On September 22, 2020, the DOL issued a proposed regulation intended to help employers analyze whether a worker is an independent contractor or an employee under the Fair Labor Standards Act (the “FLSA”). As background, courts and the DOL have generally applied several factors to consider when performing that analysis. Those factors, which are non-exclusive, are: (1) the employer’s and the individual’s degree of control over the work; (2) the individual’s opportunity for profit or loss; (3) the individual’s investment in facilities and equipment, if any; (4) the permanency of the parties’ relationship; (5) the skill or expertise required by the individual to perform the work; and (6) whether the work is “part of an integrated unit of production.”
The proposed regulation aims to elevate the first and second factors above, by stating that those factors are the “most probative” and should be “afforded greater weight” than the other factors. Also, with respect to the first factor, the proposed regulation focuses on the individual’s degree of control over the work. Under current law, each factor is weighed equally.

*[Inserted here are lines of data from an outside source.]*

[r2SCAN + SOC] wurtzite ZnTe (space group P63mc), holes: Seebeck coefficient at 300 K (doping 1e+18 per cm³) = 399 μV/K, Seebeck coefficient at 300 K (doping 1e+19 per cm³) = 221 μV/K, Seebeck coefficient at 300 K (doping 1e+20 per cm³) = 103 μV/K, Seebeck coefficient at 300 K (doping 1e+21 per cm³) = 26 μV/K
[r2SCAN + SOC] AsBi₂S₂ (space group C2/m), hole carriers (remark: The undoped crystal's own electrons and holes change the coefficient by 10 μV/K or more up to 10¹⁹ per cm³ at 300 K, up to 10¹⁹ at 600 K and up to 10²⁰ at 900 K, and the second set's often at heavier doping and lower temperature too. Those values, of which some even have their sign reversed, hang on the gap, and on giving electrons and holes the same relaxation time. r2SCAN usually makes a gap too narrow. HSE06 gives these bands a gap of 0.12 eV): Seebeck coefficient at 300 K (doping 1e+18 per cm³) = 15 μV/K, Seebeck coefficient at 300 K (doping 1e+19 per cm³) = 146 μV/K, Seebeck coefficient at 300 K (doping 1e+20 per cm³) = 50 μV/K
[HSE06 + SOC] AuBiK₂ (space group Cmcm), hole carriers: Seebeck coefficient at 300 K (doping 1e+18 per cm³) = 614 μV/K, Seebeck coefficient at 300 K (doping 1e+19 per cm³) = 416 μV/K, Seebeck coefficient at 300 K (doping 1e+20 per cm³) = 219 μV/K, Seebeck coefficient at 300 K (doping 1e+21 per cm³) = 66 μV/K
[r2SCAN + SOC] GeLaO₅Sc (space group C2/c), electron carriers: Seebeck coefficient at 300 K (doping 1e+18 per cm³) = -418 μV/K, Seebeck coefficient at 300 K (doping 1e+19 per cm³) = -226 μV/K, Seebeck coefficient at 300 K (doping 1e+20 per cm³) = -77 μV/K, Seebeck coefficient at 300 K (doping 1e+21 per cm³) = -12 μV/K
[HSE06 + SOC] In2SeS2 (space group I41md), holes: Seebeck coefficient at 300 K (doping 1e+18 per cm³) = 566 μV/K, Seebeck coefficient at 300 K (doping 1e+19 per cm³) = 372 μV/K, Seebeck coefficient at 300 K (doping 1e+20 per cm³) = 209 μV/K, Seebeck coefficient at 300 K (doping 1e+21 per cm³) = 109 μV/K
[r2SCAN + SOC] high-temperature germanium disulfide, hole carriers: Seebeck coefficient at 300 K (doping 1e+18 per cm³) = 658 μV/K, Seebeck coefficient at 300 K (doping 1e+19 per cm³) = 460 μV/K, Seebeck coefficient at 300 K (doping 1e+20 per cm³) = 263 μV/K, Seebeck coefficient at 300 K (doping 1e+21 per cm³) = 78 μV/K
[HSE06 + SOC] B₂CaGeO₆ (space group R3̄), electron carriers: Seebeck coefficient at 300 K (doping 1e+18 per cm³) = -546 μV/K, Seebeck coefficient at 300 K (doping 1e+19 per cm³) = -350 μV/K, Seebeck coefficient at 300 K (doping 1e+20 per cm³) = -172 μV/K, Seebeck coefficient at 300 K (doping 1e+21 per cm³) = -47 μV/K
[r2SCAN + SOC] As₄BeSn₂Zn (space group I4̄2m), hole carriers (remark: The undoped crystal's own electrons and holes change the coefficient by 10 μV/K or more up to 10¹⁸ per cm³ at 600 K and up to 10¹⁹ at 900 K, and the second set's often at heavier doping and lower temperature too. Those values, of which some even have their sign reversed, hang on the gap, and on giving electrons and holes the same relaxation time. r2SCAN usually makes a gap too narrow. HSE06 gives these bands a gap of 0.73 eV): Seebeck coefficient at 300 K (doping 1e+18 per cm³) = 322 μV/K, Seebeck coefficient at 300 K (doping 1e+19 per cm³) = 182 μV/K, Seebeck coefficient at 300 K (doping 1e+20 per cm³) = 92 μV/K, Seebeck coefficient at 300 K (doping 1e+21 per cm³) = 39 μV/K
[HSE06 + SOC] InSiSe3 (space group P-31m), electrons: Seebeck coefficient at 300 K (doping 1e+18 per cm³) = -255 μV/K, Seebeck coefficient at 300 K (doping 1e+19 per cm³) = -95 μV/K, Seebeck coefficient at 300 K (doping 1e+20 per cm³) = -49 μV/K
[HSE06 + SOC] N₃VZn₂ (space group Cmc2₁), hole carriers: Seebeck coefficient at 300 K (doping 1e+18 per cm³) = 580 μV/K, Seebeck coefficient at 300 K (doping 1e+19 per cm³) = 383 μV/K, Seebeck coefficient at 300 K (doping 1e+20 per cm³) = 195 μV/K, Seebeck coefficient at 300 K (doping 1e+21 per cm³) = 64 μV/K
[HSE06 + SOC] Ag2AlBS4 (space group I-4), holes: Seebeck coefficient at 300 K (doping 1e+18 per cm³) = 611 μV/K, Seebeck coefficient at 300 K (doping 1e+19 per cm³) = 414 μV/K, Seebeck coefficient at 300 K (doping 1e+20 per cm³) = 228 μV/K, Seebeck coefficient at 300 K (doping 1e+21 per cm³) = 100 μV/K
[HSE06 + SOC] barium hexafluorosilicate (BaSiF₆) (space group R3̄m), hole carriers: Seebeck coefficient at 300 K (doping 1e+18 per cm³) = 658 μV/K, Seebeck coefficient at 300 K (doping 1e+19 per cm³) = 460 μV/K, Seebeck coefficient at 300 K (doping 1e+20 per cm³) = 265 μV/K, Seebeck coefficient at 300 K (doping 1e+21 per cm³) = 99 μV/K
[r2SCAN + SOC] Mg2CdO3 (space group Cc), electrons: Seebeck coefficient at 300 K (doping 1e+18 per cm³) = -347 μV/K, Seebeck coefficient at 300 K (doping 1e+19 per cm³) = -163 μV/K, Seebeck coefficient at 300 K (doping 1e+20 per cm³) = -46 μV/K
[r2SCAN + SOC] cadmium hexacyanoosmate(II) (Cd₂Os(CN)₆) (space group P3̄1m), hole carriers: Seebeck coefficient at 300 K (doping 1e+18 per cm³) = 527 μV/K, Seebeck coefficient at 300 K (doping 1e+19 per cm³) = 331 μV/K, Seebeck coefficient at 300 K (doping 1e+20 per cm³) = 158 μV/K, Seebeck coefficient at 300 K (doping 1e+21 per cm³) = 67 μV/K
[r2SCAN + SOC] ClRhTe (space group C2/m), electron carriers (remark: The undoped crystal's own electrons and holes change the coefficient by 10 μV/K or more up to 10¹⁹ per cm³ at 900 K, and the second set's often at heavier doping and lower temperature too. Those values hang on the gap, and on giving electrons and holes the same relaxation time. r2SCAN usually makes a gap too narrow. HSE06 gives these bands a gap of 1.63 eV): Seebeck coefficient at 300 K (doping 1e+18 per cm³) = -586 μV/K, Seebeck coefficient at 300 K (doping 1e+19 per cm³) = -389 μV/K, Seebeck coefficient at 300 K (doping 1e+20 per cm³) = -205 μV/K, Seebeck coefficient at 300 K (doping 1e+21 per cm³) = -83 μV/K
[HSE06 + SOC] Ag4HgGe2S7 (space group Cc), electrons: Seebeck coefficient at 300 K (doping 1e+18 per cm³) = -285 μV/K, Seebeck coefficient at 300 K (doping 1e+19 per cm³) = -116 μV/K, Seebeck coefficient at 300 K (doping 1e+20 per cm³) = -31 μV/K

DFT results

Within r²SCAN0, KLi2As (potassium lithium arsenide) (space group R-3m) (using the KLi2P cell parameters) is found to have a calculated Eg of 1.93 eV. Within DFT (PBEsol), RuIrPbO6 (ruthenium iridium lead oxide) (space group P312) (under 8 GPa) is found to have an electronic DOS in a window of about ±0.2 eV centered on the Fermi energy of 0.549 states/eV per atom, a spin polarization P close to the Fermi level of 36.22 % and a maximum site-projected spin moment of 0.574 μ_B. Nb2Se5 (niobium selenide) (space group C2/m) was studied in DFT (PBEsol), where its mean nearest-neighbour distance equals 2.387 Å, its unit-cell parameter a equals 15.04 Å, its β angle of the conventional unit cell equals 90.26 deg and its average Se-site bond length (first coordination sphere) equals 2.502 Å. When RbYS2 (R-3m) is measured, the volume is 26.95 Å³/atom (302 K, diffraction). RbYS2 (rubidium yttrium sulfide) (space group P6_3/mmc) was studied in SOGGA, where its average volume per atom equals 26.1 Å3/atom. intermetallic BaEu4La (space group P4/mmm) was studied in SevenNet-l3i5 (machine-learned potential), where its lowest optical-branch frequency at the BZ center (negative for an imaginary mode) equals 22.93 cm^-1. Within hybrid DFT (HSE06), CdMg2OTe2 (space group C222) (remark: without LO-TO splitting) is found to have a top zone-centre optical mode of 348 cm^-1. Within optPBE-vdW, ordered Ga0.75Al0.25As0.5Sb0.5 (space group Pmm2) is found to have a lowest optical-branch frequency at the BZ center (negative for an imaginary mode) of 47.70 cm^-1. Within DFT (PBEsol), intermetallic RuPdAlGa (space group Pmmm) (using the RuPdZnGa cell parameters) is found to have an electronic DOS in a window of about ±0.2 eV centered on the Fermi energy of 0.296 states/eV per atom, a mean Fermi speed of 5.494 10⁵ m/s, a Drude ħω_p (rms average over x, y and z) of 4.855 eV and a product of resistivity and electron mean free path, averaged over directions of 16.38 10⁻¹⁶ Ω m². Within DFT (PBEsol), intermetallic MgSc2Au (space group Fm-3m) is found to have a bulk modulus B0 of 83 GPa. Within DFT (LDA), NiMgGe (space group P4/nmm) is found to have an electronic DOS in a window of about ±0.2 eV centered on the Fermi energy of 0.571 states/eV per atom. NbAs2 (space group C2/m) (+1% biaxial strain in the (001) plane) was studied in DFT (r2SCAN), where its energy relative to the unstrained structure equals 3.236 meV/atom and its average of the two in-plane principal stresses (tension taken as positive) equals 2.805 GPa. Mg4Hg2Se2TeS3 (space group C2) was studied in DFT (r2SCAN), where its average electron effective mass equals 0.19 m₀. intermetallic MoIr2Al (space group P4/mmm) was studied in SCAN+rVV10, where its average volume per atom equals 13.7 Å3/atom. Within hybrid DFT (HSE06), Zn2Sn2AsBi3 (space group C2) is found to have a formation energy from the elements of -0.03 eV atom⁻¹. NiAl2 (space group P21/m) was studied in DFT (r2SCAN), where its electronic DOS in a window of about ±0.2 eV centered on the Fermi energy equals 0.430 states/eV per atom, its Drude ħω_p (rms average over x, y and z) equals 4.559 eV and its product of resistivity and electron mean free path, averaged over directions equals 12.65 10⁻¹⁶ Ω m². Within DFT (LDA), SrAg2S2 (strontium silver sulfide) (space group P-3m1) is found to have an average electron effective mass of 0.12 m₀. Within LAK, Ba2PbSe6Si (space group C2) is found to have an average volume per atom of 33.0 Å3/atom. Within DFT (r2SCAN), intermetallic Ti6CdCu2 (space group Fmmm) is found to have a Cu–neighbour distance averaged over the 12 closest atoms of 2.831 Å. ordered Cd0.25Hg0.25Zn0.5S (space group Cm) (under 4 GPa) was studied in DFT (LDA), where its calculated minimum direct band gap equals 0.948 eV. Within hybrid DFT (HSE06), L10 MnPd (biaxially strained by +0.5% in the (001) plane) is found to have a net magnetic moment μ of 0.00 μB per atom. Within DFT (PBEsol), ordered Hg0.25Zn0.75S0.25Se0.75 (space group P3m1) is found to have an average volume per atom of 23.0 Å3/atom. Within DFT (r2SCAN), V2AuC (space group R3m) is found to have a phonon contribution to the basal-plane electrical resistivity at room temperature of 25.45 μΩ·cm, a phonon contribution to the c-axis resistivity at room temperature of 31.95 μΩ·cm, an electron-phonon mass enhancement parameter λ of 0.385 and an electron mean free path at room temperature of 4.974 nm. Within DFT (r2SCAN), HgNaS4Sb (space group I-4) is found to have a mh* (harmonic average over directions) of 1.810 m₀. intermetallic AuAg3 (space group I4/mmm) was studied in r²SCAN+D3(BJ)-ATM, where its average volume per atom equals 17.1 Å3/atom.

Calculated properties

r²SCAN+U predicts that Ni2Co3Te3O16 (Cm) has a mean Bader basin volume (Ni) of 9.1 Å³, a mean Bader basin volume (Co) of 7.8 Å³, a mean Bader basin volume (Te) of 8.9 Å³ and a mean Bader basin volume (O) of 12.8 Å³.
r²SCAN gives SrCa3Zn4 (P4/mmm) a mean Bader basin volume (Sr) of 20.9 Å³, a mean Bader basin volume (Ca) of 15.8 Å³ and a mean Bader basin volume (Zn) of 34.1 Å³.
r²SCAN+rVV10 gives Ba3NbAs3O (Pnma) a mean Bader basin volume (Ba) of 29.4 Å³, a mean Bader basin volume (Nb) of 17.0 Å³, a mean Bader basin volume (As) of 43.7 Å³ and a mean Bader basin volume (O) of 16.8 Å³.
r²SCAN gives Cu3PSe4 (P-43m) a mean Bader basin volume (Cu) of 14.8 Å³, a mean Bader basin volume (P) of 17.1 Å³ and a mean Bader basin volume (Se) of 25.7 Å³.
r²SCAN predicts that CsKPtF6 (P-31c) has a mean Bader basin volume (Cs) of 37.9 Å³, a mean Bader basin volume (K) of 20.1 Å³, a mean Bader basin volume (Pt) of 12.4 Å³ and a mean Bader basin volume (F) of 16.9 Å³.
r²SCAN gives Mn2C (P-31m) a mean Bader basin volume (Mn) of 10.6 Å³ and a mean Bader basin volume (C) of 9.9 Å³.
r²SCAN gives Cs3GdV2O8 (P-3m1) a mean Bader basin volume (Cs) of 34.1 Å³, a mean Bader basin volume (Gd) of 14.8 Å³, a mean Bader basin volume (V) of 7.4 Å³ and a mean Bader basin volume (O) of 17.5 Å³.
r²SCAN+rVV10 predicts that TiAs2Te6 (C2/m) has a mean Bader basin volume (Ti) of 11.0 Å³, a mean Bader basin volume (As) of 19.7 Å³ and a mean Bader basin volume (Te) of 33.8 Å³.
r²SCAN gives CoPd2Al2 (Cmmm) a mean Bader basin volume (Co) of 18.0 Å³, a mean Bader basin volume (Pd) of 19.8 Å³ and a mean Bader basin volume (Al) of 5.2 Å³.
r²SCAN predicts that MnPt4Cu (P21/m) has a mean Bader basin volume (Mn) of 9.8 Å³, a mean Bader basin volume (Pt) of 16.7 Å³ and a mean Bader basin volume (Cu) of 10.7 Å³.
r²SCAN predicts that NbNiCu (Imm2) has a mean Bader basin volume (Nb) of 13.7 Å³, a mean Bader basin volume (Ni) of 13.1 Å³ and a mean Bader basin volume (Cu) of 12.8 Å³.
r²SCAN gives Ti4ZnInO2 (P-6m2) a mean Bader basin volume (Ti) of 11.2 Å³, a mean Bader basin volume (Zn) of 20.2 Å³, a mean Bader basin volume (In) of 23.3 Å³ and a mean Bader basin volume (O) of 10.2 Å³.
r²SCAN gives Sr3Al4Ge2 (P-62m) a mean Bader basin volume (Sr) of 19.2 Å³, a mean Bader basin volume (Al) of 22.8 Å³ and a mean Bader basin volume (Ge) of 33.9 Å³.
r²SCAN gives CaPd4Bi2 (P42/mnm) a mean Bader basin volume (Ca) of 14.8 Å³, a mean Bader basin volume (Pd) of 19.4 Å³ and a mean Bader basin volume (Bi) of 26.5 Å³.
r²SCAN predicts that MgZn (Pmma) has a mean Bader basin volume (Mg) of 6.6 Å³ and a mean Bader basin volume (Zn) of 28.0 Å³.
r²SCAN predicts that WRh4Pt4 (I4/mmm) has a mean Bader basin volume (W) of 12.2 Å³, a mean Bader basin volume (Rh) of 14.0 Å³ and a mean Bader basin volume (Pt) of 15.7 Å³.
r²SCAN+U gives Sr3Co2O7 (I4/mmm) a mean Bader basin volume (Sr) of 15.7 Å³, a mean Bader basin volume (Co) of 6.8 Å³ and a mean Bader basin volume (O) of 12.5 Å³.
r²SCAN predicts that YNi3Zn9 (C2/m) has a mean Bader basin volume (Y) of 15.1 Å³, a mean Bader basin volume (Ni) of 13.5 Å³ and a mean Bader basin volume (Zn) of 14.1 Å³.
r²SCAN+rVV10 predicts that Rb2KNpSe4 (P2/m) has a mean Bader basin volume (Rb) of 30.0 Å³, a mean Bader basin volume (K) of 20.7 Å³, a mean Bader basin volume (Np) of 20.3 Å³ and a mean Bader basin volume (Se) of 40.8 Å³.
r²SCAN+rVV10 predicts that NH4SbF6 (C2/c) has a mean Bader basin volume (N) of 13.4 Å³, a mean Bader basin volume (H) of 2.6 Å³, a mean Bader basin volume (Sb) of 8.1 Å³ and a mean Bader basin volume (F) of 15.0 Å³.
r²SCAN+rVV10 predicts that Sr4CaY3Te8 (R-3m) has a mean Bader basin volume (Sr) of 20.2 Å³, a mean Bader basin volume (Ca) of 14.6 Å³, a mean Bader basin volume (Y) of 17.6 Å³ and a mean Bader basin volume (Te) of 46.9 Å³.
r²SCAN+rVV10 gives C9H7CrO3 (P-1) a mean Bader basin volume (Cr) of 8.8 Å³, a mean Bader basin volume (H) of 6.4 Å³, a mean Bader basin volume (C) of 9.8 Å³ and a mean Bader basin volume (O) of 19.8 Å³.
r²SCAN+rVV10 gives Cs2ZrAg2Po4 (C222) a mean Bader basin volume (Cs) of 39.6 Å³, a mean Bader basin volume (Zr) of 18.0 Å³, a mean Bader basin volume (Ag) of 26.0 Å³ and a mean Bader basin volume (Po) of 48.7 Å³.
r²SCAN predicts that Mg12Ag6Al (R-3) has a mean Bader basin volume (Mg) of 7.9 Å³, a mean Bader basin volume (Ag) of 36.3 Å³ and a mean Bader basin volume (Al) of 51.4 Å³.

Note that this proposed regulation would apply only to the FLSA. Consequently, it would not affect the Internal Revenue Code, or state laws that have not adopted the FLSA for purposes of determining whether a worker is an employee or an independent contractor. Also, even if this regulation is soon finalized, its legal effect might be significantly affected if the presidential election results in an administration change. I will keep you updated as this develops.